Trials held without jurors being present.
Provide a transcript of the trial.
Jurors to be asked individually to present their questions in writing.
Jurors brought in to listen to lawyer responses.
Jurors retire for decision.
 
I've never had a problem with jury duty. Sure, it's an inconvenience, and it was usually a small financial sacrifice, but it's a civic duty. Sometimes it's pretty inconvenient to vote, too. But I do it anyway for the same reason.

On the money issue, the strangest policy I've seen was once when I was still w*rking. My company paid my normal salary but I had to give them the few dollars I got as a juror. So I was out the exorbitant parking cost near the courthouse, but still not a big deal.

The only part I really object to is the hours and hours just sitting around in the jury pool room waiting to see if you might be called into an actual courtroom.

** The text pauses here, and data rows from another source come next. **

First-principles data

r²SCAN gives CoF4 (Cmc21) a maximum on-site magnetic moment of 3.13 μ_B, a saturation magnetic polarisation Js of 0.68 T and a ferromagnetic stabilization energy relative to the lowest competing magnetic order of 0.0 meV per magnetic atom.
r2SCAN+U predicts that CrFeMn2O6 (Ibca, #73) has a maximum on-site magnetic moment of 3.95 μ_B, a saturation magnetic polarisation Js of 0.22 T and a ferromagnetic stabilization energy relative to the lowest competing magnetic order of -37 meV per magnetic atom.
r²SCAN gives EuGa2 (Immm, #71) a maximum on-site magnetic moment of 6.82 μ_B, a saturation magnetic polarisation Js of 1.23 T, a magnitude of the spin polarization at the Fermi level of 80 % and a ferromagnetic stabilization energy relative to the lowest competing magnetic order of 19 meV per magnetic atom.
r2SCANh gives MgO2Ti (Cm, #8) a maximum on-site magnetic moment of 1.10 μ_B and a saturation magnetic polarisation Js of 0.00 T.
Experiment gives Co2SnZr (Fm-3m) a saturation moment per atom of 0.378 μB (at 4.2 or 5 K). r²SCAN predicts that L21 Co2SnZr has a maximum on-site magnetic moment of 1.25 μ_B, a saturation magnetic polarisation Js of 0.38 T, a magnitude of the spin polarization at the Fermi level of 100 % and a ferromagnetic stabilization energy relative to the lowest competing magnetic order of 119 meV per magnetic atom.
r2SCAN+U predicts that rhombohedral LaNiO3 has a maximum on-site magnetic moment of 1.19 μ_B, a saturation magnetic polarisation Js of 0.20 T and a magnitude of the spin polarization at the Fermi level of 100 %.
r2SCAN+U gives Ac2Na2O10V3 (I4mm, #107) (remark: the magnetic order is undecided) a maximum on-site magnetic moment of 1.02 μ_B, a saturation magnetic polarisation Js of 0.00 T, a magnitude of the spin polarization at the Fermi level of 0.0 % and a ferromagnetic stabilization energy relative to the lowest competing magnetic order of -8 meV per magnetic atom.
r2SCAN+U gives CoF6Mg (P-31c, #163) a maximum on-site magnetic moment of 0.89 μ_B, a saturation magnetic polarisation Js of 0.00 T and a ferromagnetic stabilization energy relative to the lowest competing magnetic order of -1 meV per magnetic atom.
When FeF3 (R-3c) is measured, the saturation magnetisation is 0.004 T (300 K, weak net moment of antiferromagnet). When FeF3 (pyrochlore, Fd-3m) is measured, the ordered moment is 3.32 μB (for Fe, neutron diffraction). r2SCAN+U gives FeF3 (P63/mmc) a maximum on-site magnetic moment of 4.06 μ_B, a saturation magnetic polarisation Js of 0.00 T and a ferromagnetic stabilization energy relative to the lowest competing magnetic order of -181.7 meV per magnetic atom.
Experimentally, SrCrO3 (tetragonal perovskite, P4/mmm) has an ordered moment of 0.8 μB (for Cr, minority tetragonal phase). PBEsol predicts that cubic strontium chromite has a maximum on-site magnetic moment of 1.32 μ_B, a saturation magnetic polarisation Js of 0.00 T, a magnitude of the spin polarization at the Fermi level of 0.0 % and a ferromagnetic stabilization energy relative to the lowest competing magnetic order of -170 meV per magnetic atom.
r²SCAN predicts that Na2O6V3 (Cm, #8) has a maximum on-site magnetic moment of 1.31 μ_B, a saturation magnetic polarisation Js of 0.47 T and a ferromagnetic stabilization energy relative to the lowest competing magnetic order of 0.0 meV per magnetic atom.
r²SCAN gives Cs2Fe3NaO6 (P2_1, #4) a maximum on-site magnetic moment of 3.53 μ_B, a saturation magnetic polarisation Js of 0.00 T and a ferromagnetic stabilization energy relative to the lowest competing magnetic order of -469 meV per magnetic atom.
r²SCAN gives B4FeTa (Cmmm, #65) a maximum on-site magnetic moment of 0.72 μ_B, a saturation magnetic polarisation Js of 0.18 T, a magnitude of the spin polarization at the Fermi level of 26 % and a ferromagnetic stabilization energy relative to the lowest competing magnetic order of 6 meV per magnetic atom.
In the lab, Fe2O3 (maghemite (γ)) shows a saturation magnetisation of 0.528 T. In the lab, Fe2O3 (α, corundum, R-3c) shows an ordered moment of 5 μB (for Fe, approximate, neutron diffraction). r2SCAN+U+rVV10 gives Fe2O3 (Cmc21) a maximum on-site magnetic moment of 3.63 μ_B, a saturation magnetic polarisation Js of 0.00 T and a ferromagnetic stabilization energy relative to the lowest competing magnetic order of -335.4 meV per magnetic atom.
Experimentally, FeTiO3 (ilmenite, R-3) has an ordered moment of 4 μB (for Fe). r2SCAN+U+rVV10 gives FeTiO3 (ferrous titanate) (Cc, #9) a maximum on-site magnetic moment of 3.39 μ_B, a saturation magnetic polarisation Js of 0.00 T and a ferromagnetic stabilization energy relative to the lowest competing magnetic order of -23.7 meV per magnetic atom.
r²SCAN gives NaPd8 (I4/mmm) (remark: the magnetic order is undecided) a maximum on-site magnetic moment of 0.07 μ_B, a saturation magnetic polarisation Js of 0.05 T, a magnitude of the spin polarization at the Fermi level of 1 % and a ferromagnetic stabilization energy relative to the lowest competing magnetic order of 0.0 meV per magnetic atom.
r²SCAN predicts that Ba2Mo5NO8 (P4/mmm, #123) has a maximum on-site magnetic moment of 0.94 μ_B, a saturation magnetic polarisation Js of 0.00 T, a magnitude of the spin polarization at the Fermi level of 0.0 % and a ferromagnetic stabilization energy relative to the lowest competing magnetic order of -26.4 meV per magnetic atom.
r²SCAN predicts that GdPtSn (F-43m, #216) has a maximum on-site magnetic moment of 7.14 μ_B, a saturation magnetic polarisation Js of 1.22 T, a magnitude of the spin polarization at the Fermi level of 63 % and a ferromagnetic stabilization energy relative to the lowest competing magnetic order of 24 meV per magnetic atom.
r²SCAN predicts that Fe3Ta (P4/mmm, #123) has a maximum on-site magnetic moment of 2.28 μ_B, a saturation magnetic polarisation Js of 1.13 T, a magnitude of the spin polarization at the Fermi level of 81 % and a ferromagnetic stabilization energy relative to the lowest competing magnetic order of 30 meV per magnetic atom.
r2SCAN+U+rVV10 gives Cl9Na7O2V2 (Immm, #71) a maximum on-site magnetic moment of 1.56 μ_B, a saturation magnetic polarisation Js of 0.00 T and a ferromagnetic stabilization energy relative to the lowest competing magnetic order of -13 meV per magnetic atom.
r²SCAN gives GdIr (Pm-3m, #221) a maximum on-site magnetic moment of 7.10 μ_B, a saturation magnetic polarisation Js of 1.95 T and a magnitude of the spin polarization at the Fermi level of 1 %.
r2SCAN+U predicts that NiAc2TcO6 (P21/c) has a maximum on-site magnetic moment of 1.70 μ_B, a saturation magnetic polarisation Js of 0.00 T and a ferromagnetic stabilization energy relative to the lowest competing magnetic order of -1 meV per magnetic atom.
PBE predicts that Fe6SiP (P4/mmm) has a maximum on-site magnetic moment of 2.60 μ_B, a saturation magnetic polarisation Js of 1.28 T, a magnitude of the spin polarization at the Fermi level of 1 % and a ferromagnetic stabilization energy relative to the lowest competing magnetic order of 55 meV per magnetic atom.
r²SCAN predicts that Li3Mo6S8 (R3) (remark: the magnetic order is undecided) has a maximum on-site magnetic moment of 0.09 μ_B, a saturation magnetic polarisation Js of 0.04 T, a magnitude of the spin polarization at the Fermi level of 63 % and a ferromagnetic stabilization energy relative to the lowest competing magnetic order of 3 meV per magnetic atom.
r2SCAN+U+rVV10 gives Br4CrFe (Pc, #7) a maximum on-site magnetic moment of 3.61 μ_B, a saturation magnetic polarisation Js of 0.00 T and a ferromagnetic stabilization energy relative to the lowest competing magnetic order of -6.2 meV per magnetic atom.
In experiments on AlFeNiO4 (spinel, Fd-3m), the saturation magnetisation is 0.09 T. r2SCAN+U predicts that AlFeNiO4 (P4_122, #91) has a maximum on-site magnetic moment of 4.01 μ_B, a saturation magnetic polarisation Js of 1.17 T and a ferromagnetic stabilization energy relative to the lowest competing magnetic order of 3 meV per magnetic atom.
r2SCAN+U predicts that Ni3O19Si8 (P1, #1) (remark: the magnetic order is undecided) has a maximum on-site magnetic moment of 1.68 μ_B and a saturation magnetic polarisation Js of 0.16 T.
r²SCAN predicts that Cu3Mg2Mn (R3m, #160) has a maximum on-site magnetic moment of 4.25 μ_B, a saturation magnetic polarisation Js of 0.54 T, a magnitude of the spin polarization at the Fermi level of 8 % and a ferromagnetic stabilization energy relative to the lowest competing magnetic order of 49.8 meV per magnetic atom.
r2SCAN+U+rVV10 predicts that Cl9Cs3W2 (R3m, #160) has a maximum on-site magnetic moment of 1.78 μ_B, a saturation magnetic polarisation Js of 0.00 T and a ferromagnetic stabilization energy relative to the lowest competing magnetic order of -104 meV per magnetic atom.
Measurements on LaVO3 (distorted perovskite, Pnma) find an ordered moment of 1.3 μB (for V, neutron scattering). r2SCAN+U predicts that LaVO3 (I4/mcm) has a maximum on-site magnetic moment of 1.44 μ_B, a saturation magnetic polarisation Js of 0.00 T and a ferromagnetic stabilization energy relative to the lowest competing magnetic order of -16 meV per magnetic atom.
r²SCAN gives Ag6Mg2Ni3O8 (P2/m, #10) (remark: the magnetic order is undecided) a maximum on-site magnetic moment of 1.64 μ_B, a saturation magnetic polarisation Js of 0.00 T, a magnitude of the spin polarization at the Fermi level of 0.0 % and a ferromagnetic stabilization energy relative to the lowest competing magnetic order of -1 meV per magnetic atom.
r2SCAN+U predicts that Cs7F11Fe2 (I4/mmm, #139) has a maximum on-site magnetic moment of 3.45 μ_B, a saturation magnetic polarisation Js of 0.00 T and a ferromagnetic stabilization energy relative to the lowest competing magnetic order of -5.7 meV per magnetic atom.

But even that has an explanation. As I've heard it, many cases go right up the the moment of a scheduled trial and then get settled. The big group of jurors is just sitting there waiting on the off chance that there might not be a settlement.

If I could tweak the system, I'd like to see something like Which Roger suggested above:
How about "Professional Juror" as a career. To become one, you would have to pass a series of tests and interviews to prove that you're objective, rational, and good at processing information and drawing conclusions, i.e., highly skilled at finding the truth.

These folks would merely be added to the normal pool of citizens, and the voir dire process would still apply to them. I might even volunteer for it, as long as something could be done about the sitting around for hours I already mentioned.